I fell in love with Luther in this way. The more I read his Old Testament commentaries and lectures, the more my adoration for him as an exegete grew. He taught me that all the passages in the Psalms and prophets about the future Savior were not just words put into Christ’s mouth later by the Gospel writers. This was God’s Word speaking through the psalmist and the prophets, to point to himself. The words that came out of their mouths are the words of Christ himself. There is no double meaning. No need to figure out the meaning for ourselves. There is one meaning, because there is one speaker: Christ, who uses human mouths and speaks with human words through prophet and poet “in the Spirit” to point us to himself.

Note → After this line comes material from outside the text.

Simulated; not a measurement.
{"formula": "CdTe", "space_group": "F-43m", "property": "point defect", "of": {"defect": "interstitial Cd"}, "method": {"name": "DD-RSH-CAM supercell at one k-point, with the atoms relaxed from where r²SCAN+rVV10 left them after a search in PBEsol, and corrected for its size, with r²SCAN+rVV10's changes of energy in a larger supercell of 128 atoms", "program": "VASP 6.6.1, with our DFT code for the band gap and the permittivities, and pydefect 0.10.1 for the correction", "known_error": "This sort of defect wasn't checked systematically, but donors' levels deeper than 0.1 eV were 0.4 eV from measured ones on average, and anion vacancies' 0.2 eV; those tests had no larger supercell and no relaxation in the hybrid."}, "notes": ["Charges from +2 to 0 were calculated, in a supercell of 54 atoms whose images lie 13.8 Å apart. There, at one mean-value k-point, away from Γ, VASP relaxed eight defect structures with PBEsol, and then, with r²SCAN+rVV10, the best at each charge that the defect held. A relaxation stops, often at its first step in the second functional, once it is predicted to gain under 4 meV more in the first or 8 meV in the second, and that gain is counted. One that runs out of steps may have up to 50 meV left. The size correction (after Kumagai and Oba) uses a static permittivity of 10.5.", "Each charge's spin was chosen in PBEsol, at a k-point that splits degenerate levels, so a higher one may be the true one. Only the nearest neighbours are listed, so longer bonds may be left out.", "The remaining notes are on the crystal's structure and ground state.", "Without spin–orbit coupling, a narrow gap in r²SCAN+rVV10 of a compound of Sb, Te, Hg or Tl can be too wide as well as too narrow.", "With spin–orbit coupling a gap in r²SCAN+rVV10 is usually too narrow, so it needn't be nearer the real one than the gap without."], "caution": "Some of these results are doubtful; see the notes after them.", "values": {"host_band_gap_eV": 1.97, "stable_charges": [2, 1, 0], "further_charges_may_be_stable": true, "transition_levels": [{"charges": "+2/+1", "above_valence_band_eV": 1.61, "below_conduction_band_eV": 0.36}, {"charges": "+1/0", "above_valence_band_eV": 1.71, "below_conduction_band_eV": 0.26}], "capture_of_a_carrier": {"charge_before": 1, "captures": "hole", "zero_phonon_line_eV": 1.61, "relaxation_energy_eV": 0.62, "mean_phonon_energy_meV": null, "huang_rhys_factor": null, "classical_barrier_to_nonradiative_capture_eV": null, "emission_peak_if_radiative_eV": 0.99, "emission_width_at_300_K_eV": 0.43}}, "structure": {"cell": {"a": 6.52}, "sites": [["Cd", "4a", 0, 0, 0], ["Te", "4c", 0.25, 0.25, 0.25]], "relaxed_in": "r²SCAN+rVV10", "starting_structure": "a measured one from the Crystallography Open Database"}, "ground_state": {"method": "r²SCAN+rVV10", "program": "our DFT code", "energy_above_hull_meV_per_atom": 0, "magnetic_order": "none"}, "notes_on_the_results": {"notes": ["VASP then relaxed the perfect cell and three of the defect's structures in DD-RSH-CAM, on the same lattice but without dispersion forces. The perfect cell's atoms hardly moved. The valence-band top is the perfect cell's highest level, moved by r²SCAN's step from its k-point to the true top, and the gap of 2.0 eV is DD-RSH-CAM's by our DFT code. These values leave out spin–orbit coupling, which narrows the ground state's gap by 0.26 eV. DD-RSH-CAM's share of exact exchange falls from 100% at short range to 13% at long range, which is the inverse of the crystal's electronic permittivity, and is half way between at 0.4 Å.", "With r²SCAN+rVV10, VASP also relaxed the states that are stable or nearly so in a larger supercell, of 128 atoms whose images lie 18.4 Å apart, and corrected them likewise. That changed their energies by −0.04 eV at +2, −0.02 eV at +1 and −0.04 eV at 0. DD-RSH-CAM wasn't run in that cell, and its energies at those charges are given the same changes.", "As the Fermi level rises through the gap, the defect's charge goes from +2 to +1, then 0. (+2/+1) lies 1.61 eV above the valence-band top and 0.36 eV below the conduction-band bottom. (+1/0) lies 1.71 eV above the valence-band top and 0.26 eV below the conduction-band bottom. No negative state was found to be stable in the gap.", "Counting from the valence-band top, the study from r²SCAN+rVV10's energies, in HSE06's gap of 1.6 eV, has (+2/+1) at 1.19 eV; (+1/0) at 1.30 eV. That puts (+2/+1) 0.38 eV and (+1/0) 0.27 eV below HSE06's conduction-band bottom.", "At a charge of +2, it has 4 Te at 2.85 Å and 6 Cd at 3.38 to 3.44 Å. At a charge of +1, with one unpaired electron and 40% of the atoms' spin on one Cd, it has 4 Cd at 3.01 Å and 6 Te at 3.20 to 3.35 Å. At a charge of 0, it has 4 Cd at 2.90 to 2.94 Å and 6 Te at 3.26 to 3.44 Å.", "The defect's own relaxation in DD-RSH-CAM gained 0.01 eV at +2, 0.02 eV at +1 and 0.01 eV at 0.", "At a charge of +1 the defect can capture a hole from the valence-band top, which frees 1.61 eV. The atoms then rearrange, by 30.7 amu^½ Å in mass-weighted distance, and give 0.62 eV to phonons, so the emission peaks at 0.99 eV. Of that relaxation, 0.13 eV is the correction for the cell's size, mostly for the ions' polarisation beyond it. The motion and its forces are only those within the cell. An atom moves by 1.5 Å or more, so that distance is too long if a like site lies nearer. By the forces that set off that motion, the phonons' mean energy is 9 meV, and so the Huang–Rhys factor is 73. That makes the band 0.17 eV wide at half its height in the cold, and 0.43 eV at 300 K. The two states' parabolas cross 0.39 eV up, which is the classical barrier to capture without light. Any error in DD-RSH-CAM's gap passes into these energies. One pair of parabolas doesn't describe so long a move, so the phonons' energy, the Huang–Rhys factor and the barrier can't be trusted. This hybrid's light wasn't checked against measurement.", "No run was made at a negative charge, since the search stops where PBEsol shows no level of the defect's own for more electrons, so such a state isn't ruled out.", "The charge +1 is stable by only 0.05 eV, which is within this method's error, so it may not be stable at all."]}, "run_times": {"this_property": ["Our DFT code, r²SCAN DFPT permittivity and Born charges with their ground state (2 atoms, 7×7×7 k-mesh, 10×10×10 k-mesh for the density and further k-points of its own for the field's response): 17 s on 4 vCPUs (AMD EPYC).", "Our DFT code, RPA@r²SCAN dielectric matrix at one q-point with its ground state (2 atoms, 2×2×2 k-mesh, 622 empty bands, 150 eV screening cutoff): 3 s on 4 vCPUs (AMD EPYC).", "Our DFT code, DD-RSH-CAM single point (2 atoms, 6×6×6 k-mesh): 12 s on 16 vCPUs (AMD EPYC).", "Our DFT code, r²SCAN single point, 2 runs (2 atoms): 2 s (5×5×5 k-mesh) and 3 s (8×8×8 k-mesh) on 4 vCPUs (Intel Xeon 6975P-C).", "Our DFT code, r²SCAN single point with band energies, 3 runs (2 atoms): from 3 s (7×7×7 k-mesh, bands at 4 k-points) to 5 s (5×5×5 k-mesh, bands at 2 k-points) on 4 vCPUs, summing to 12 s.", "Our DFT code, HSE06 single point (2 atoms, 6×6×6 k-mesh): 4 s on 16 vCPUs (AMD EPYC).", "Our DFT code, r²SCAN DFPT Γ-point phonons, permittivity and Born charges with their ground state (2 atoms, 7×7×7 k-mesh, 10×10×10 k-mesh for the density and further k-points of its own for the field's response): 36 s on 4 vCPUs (AMD EPYC).", "pydefect, finite-size charge corrections, 13 runs: 2 to 3 s each on 4 vCPUs, summing to 29 s.", "Its runs, timed or not, include those on the perfect crystal, and the semilocal search for the defect's structures."]}}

Christ is then present in the entire history of Israel. He is always present as the God who speaks and the Savior who is prophesied about. The whole God-man is present in the Old Testament. Not symbolically or allegorically, but in concrete reality. And he gives himself to his chosen people whenever and wherever his promises are believed and received. That is the concrete reality of faith that, as Luther noted, stretches from the first Adam until the return of the second Adam, Jesus Christ. Christ as God’s Word is present in the great signs and wonders done by God in the Old Testament. That is the grace of God.
For example, regarding the relation of Exodus 17:6 to 1 Corinthians 10:4, Luther preached, “In this way he applies and relates all these figures and signs which have happened to the people of Israel through God’s Word, to Christ. For wherever God’s Word is, there is Christ” (Sermon on Septuagesima Sunday, 1525, on 1 Cor. 9:24).

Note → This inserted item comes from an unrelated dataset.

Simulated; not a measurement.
{"formula": "LaAu2AlSi", "space_group": "P4/nmm", "property": "orbital make-up of the electronic states", "method": {"name": "r²SCAN, with Löwdin's projections of the states", "program": "our DFT code", "known_error": "In our tests on 61 crystals, our DFT code and VASP agreed within 0.05 eV on a centre and 1 point on a share nine times in ten, but another choice of orbitals often changes a share by 10 to 60% of itself, and typically moves a centre by 0.1 eV, or by 0.3 for an early metal's d and 0.7 for a metal's p."}, "notes": ["Our DFT code projects the states on free atoms' orbitals, made orthogonal by Löwdin's method, and our own script averages over energy, so counts and shares are approximate.", "A shell's centre is the mean energy of the middle 80% of its filled states, over all its element's atoms, and its marks are the means around their 10% and 90% points. Its count includes its share of the bonds, so a formally empty shell has one too.", "Energies are from the Fermi level, and states are counted down to −12 eV, or −17 for La 5d, Al 3p and Si 3p. A shell may have gaps between its marks, so its centre is a mean and needn't be a level. Weight in a distant band can pull a mark far out, and the centre too.", "Densities of states are of both spins, and are converged to about 5%, except beside narrow peaks and in dips. Those at the Fermi level are averaged over about 0.1 eV, so beside a steep edge they take in its tail.", "The rest of the states lies in shells that aren't named, such as most elements' outer s, or in no orbital, as between the atoms. Most metals' empty p shells aren't projected on, so their neighbours' counts and shares take in part of that weight.", "The d shell of La is wide enough to take in part of the neighbours' states, so its weight in the filled states and at the Fermi level can be too high.", "The f shell of La is empty in the free atom, so its count is mixed in from other states, and its weight in the filled states and at the Fermi level depends much on the projection.", "These states are calculated without spin–orbit coupling, which would split Au 5d."], "structure": {"origin_choice": 2, "cell": {"a": 4.36, "c": 10.599}, "sites": [["La", "2c", 0.25, 0.25, 0.2402], ["Au", "2a", 0.75, 0.25, 0], ["Au", "2c", 0.25, 0.25, 0.6332], ["Al", "2b", 0.75, 0.25, 0.5], ["Si", "2c", 0.25, 0.25, 0.866]], "relaxed_in": "r²SCAN", "starting_structure": "a guess, made by putting other elements into another crystal's structure, and relaxing or resizing it with learned potentials"}, "values": {"filled_shells": {"La 5d": {"electrons_per_atom": 2.3, "centre_eV": -2.58, "lower_mark_eV": -7.4, "upper_mark_eV": -0.4}, "La 4f": {"electrons_per_atom": 0.2, "centre_eV": -2.08, "lower_mark_eV": -6.0, "upper_mark_eV": -0.2}, "Au 5d": {"electrons_per_atom": 9.5, "centre_eV": -5.52, "lower_mark_eV": -6.7, "upper_mark_eV": -3.8}, "Al 3p": {"electrons_per_atom": 2.3, "centre_eV": -3.22, "lower_mark_eV": -7.3, "upper_mark_eV": -0.6}, "Si 3p": {"electrons_per_atom": 3.0, "centre_eV": -3.42, "lower_mark_eV": -6.7, "upper_mark_eV": -0.7}}, "states_at_the_fermi_level_per_eV_per_atom": 0.35, "mean_states_per_eV_per_atom_in_ranges_from_the_fermi_level": {"−1.5 to 0 eV": 0.51, "−0.3 to 0 eV": 0.36, "0 to 0.3 eV": 0.31, "0 to 1.5 eV": 0.28}, "shares_at_the_fermi_level_percent": {"La 5d": 35, "Si 3p": 18, "Al 3p": 16, "Au 5d": 10, "La 4f": 5, "the rest": 16}, "states_at_the_fermi_level_per_eV_per_atom_of_its_element": {"La 5d": 0.61, "La 4f": 0.093, "Au 5d": 0.088, "Al 3p": 0.28, "Si 3p": 0.31}}, "ground_state": {"method": "r²SCAN", "program": "our DFT code", "energy_above_hull_meV_per_atom": 0, "magnetic_order": "none"}, "notes_on_the_results": {"notes": ["Within 1.5 eV of the Fermi level the density of states, per eV and atom and averaged over about 0.1 eV, is highest (0.71) at −0.90 eV. It stays above half of that from −2.58 to −0.23 eV, which reaches beyond those 1.5 eV. Within 1.5 eV of the Fermi level it is lowest (0.20) at +1.00 eV."]}, "run_times": {"this_property": ["Our DFT code, r²SCAN single point with density of states (10 atoms, 256 k-points, 1,575-point k-mesh for the density of states): 14 s on 16 vCPUs (AMD EPYC)."]}}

What Luther taught me about reading the Old Testament was that where-ever faith in God’s Word lived, God was present for his people just as he was in the days of Jesus of Nazareth, and just as he is for his people today. Where God speaks, he acts in the present tense for us. For God, to speak is to do. This is faith’s certainty, that God is always present tense when he speaks. So that, as Luther wrote:
It follows powerfully and irrefutably that the God who led the people of Israel out of Egypt and through the Red Sea, who guided them in the wilderness through the pillars of cloud and fire, who nourished them with heavenly bread, and who performed all the miracles Moses describes in his book, who also brought them into the land of Canaan and then gave them kings and priests and everything is therefore God and no other than Jesus of Nazareth, the Son of the Virgin Mary, whom we call Christ and our God and Lord... Again, it is he who gives Moses the Ten Commandments on Mount Sinai, saying “I, the Lord, am your God who led you out of Egypt; you shall have no other gods.” Yes, Jesus of Nazareth, who died for us on the cross, is the God who says in the First Commandment, “I, the Lord, am your God.” (Luther 1534, On the Last Words of David).
In this way, Luther taught me that everywhere God speaks in the Old Testament, Christ speaks. The Word of God; Jehovah, the Lord of Saboath. The God who turns to us, the Word that created all things, who spoke to the patriarchs and prophets—is Jesus Christ.